In Sonic games, players just hold right and press the jump button from time to time. Call of Duty games are no more than a rhythmic cycle of firing triggers, tapping duck buttons, and pushing analog sticks forward. Even more highbrow works like Flower sound tiresome when distilled to their inputs: tilting the Sixaxis, sometimes pressing a button. So why forgive these games yet chastise Diablo for its simplicity?
Is it because The Internet feels shunned by Diablo? That may seem strange to ask about a game that’s been in hype mode for the last forever, but strictly speaking it may be so. Now is the time when people make a game, and then The Internet sits down, plays the game, and carps about how much it hates it. So the game-making people make another game like the last one, but with all the things The Internet asked for. Then The Internet sits down, plays the game, and carps about how much it hates it.

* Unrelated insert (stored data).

First-principles data

| crystal | symmetry | case | method | remark | result | measured |
|---|---|---|---|---|---|---|
| orthorhombic Lu7CsSe11 | Cmce | - | hybrid DFT (HSE06) | - | mean atomic volume 29 Å3/atom | volume 28.19 Å³/atom (293 K, diffraction) |
| 1T-ZrS2 | P-3m1 | - | rev-vdW-DF2 | - | lattice constant a 3.657 angstrom; c lattice constant 5.820 angstrom | a = 3.68, c = 5.85 Å (CdI2 type) |
| monoclinic BiVO8Se2 | P21/c | - | PBE0 | - | computed E_g 4.6 eV | - |
| B2 RuSc | Pm-3m | - | vdW-DF2 | - | mean atomic volume 18 Å3/atom | volume 16.43 Å³/atom (diffraction) |
| alpha-calcium difluoride | - | - | DFT (PBE) | - | Γ-point TO mode frequency 228 1/cm | zone-centre TO phonon 259 cm⁻¹ (fluorite, single crystal, infrared) |
| NaIn(TeO3)2 | Pbca | - | r2SCAN, corrected for spin-orbit coupling | - | heat of formation -1.4 eV atom⁻¹ | - |
| trirutile zinc tantalate | - | - | DFT (LDA) | - | electronic dielectric constant 5.69 | - |
| olivine-type lithium nickel phosphate | - | - | vdW-DF2 | - | Ni spin magnetic moment m_s 1.58 μB | ordered moment 2.2 μB (for Ni, give or take 0.2, at 5 K, by neutron diffraction, on a single crystal) |
| rutile zinc(II) fluoride | - | - | revTPSS | without LO-TO splitting | highest Γ-point phonon frequency 500 1/cm | highest zone-centre phonon 522 cm⁻¹ (rutile, single crystal, B2g mode) |
| demicheleite-(I) (BiSI) | Pnma | - | vdW-DF3-opt2 | - | heat of formation -0.5 eV atom⁻¹ | formation enthalpy -121.7 kJ/mol (powder, 298 K, EMF of concentration cells) |
| tetragonal copper zinc tin sulphide (Cu2ZnSnS4) | I-4 | - | rVV10 | - | mean atomic volume 21 Å3/atom | volume 20.02 Å³/atom (293 K, diffraction) |
| monoclinic YCd4O10B3 | Cm | - | B3LYP | - | lattice constant a 8.009 angstrom; b 15.966 angstrom; c lattice constant 3.522 angstrom; ∠(a, c) 100.42 deg | - |
| cotunnite-type plumbous bromide | - | - | MACE-MPA-0 (a learned potential that was trained on PBE), at its own relaxed structure and not DFT's | - | heat of formation -0.9 eV atom⁻¹ | formation enthalpy -279 kJ/mol (298 K) |
| D022 vanadium trialuminide | I4/mmm | - | revPBE | - | mean atomic volume 15 Å3/atom | - |
| orthorhombic manganese metagermanate (MnGeO3) | Pbca | - | hybrid DFT (HSE06) | - | mean atomic volume 12 Å3/atom | volume 12.20 Å³/atom (diffraction) |
| wurtzite beryllium monoxide | P63mc | r2SCAN-optimized structure | G0W0 and the Bethe-Salpeter equation, for the lowest exciton, which may be dark or indirect | - | computed E_g^opt 10.47 eV | band gap 10.6 eV (wurtzite) |
| orthorhombic gadolinium ferrite (GdFeO3) | Pnma | - | PBE+D3 | - | lattice constant a 5.646 angstrom; b 7.635 angstrom; c lattice constant 5.315 angstrom | a = 5.596, b = 7.656, c = 5.335 Å (powder XRD, on the paper's own axes) |
| rock-salt hafnium(III) nitride | - | - | DFT (PBE) | - | mean atomic volume 12 Å3/atom | volume 11.53 Å³/atom (diffraction) |
| alpha-diiron trioxide | - | - | DFT (r2SCAN) | - | E_coh 5.25 eV atom⁻¹ | cohesive energy 2404.3 kJ/mol, or 4.9838 eV per atom (298 K) |
| α-cuprous azide | - | r2SCAN-optimized structure | DD-RSH-CAM with spin-orbit coupling | - | computed E_g 3.5 eV | band gap 4.17 eV |
| hexagonal Pb3Y5 | P63/mcm | - | MACE-MPA-0 (a learned potential that was trained on PBE), at its own relaxed structure and not DFT's | - | heat of formation -0.6 eV atom⁻¹ | formation enthalpy -519 kJ/mol (give or take 0.037, by direct synthesis calorimetry) |
| K2AgVS4 | Fddd | - | SCAN | - | mean atomic volume 26 Å3/atom | volume 26.18 Å³/atom (diffraction) |
| B1 praseodymium monoarsenide | - | - | revTPSS | - | heat of formation -1.6 eV atom⁻¹ | formation enthalpy -73.4 kcal/mol (NaCl structure) |
| triclinic MnCu6La4S10 | P-1 | r2SCAN-optimized structure | LC-ωPBE | - | computed E_g 7.2 eV | - |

But Diablo isn’t from this time. Diablo is from a time when people bought the kinds of games they liked and didn’t buy the kinds of games they disliked. Nay, it’s not just Diablo, but the game-making people behind it, Blizzard. The absurdly flush oligarch of the MMO prides itself on refinement over revolution. Before punching out, members of the World of Warcraft team sit at their agarwood desks and pat their backs over all the miniscule tweaks they’ve made to their game that day. Every single tweak can be traced all the way back to roots laid down nearly 18 years ago when Warcraft: Orcs & Humans was released.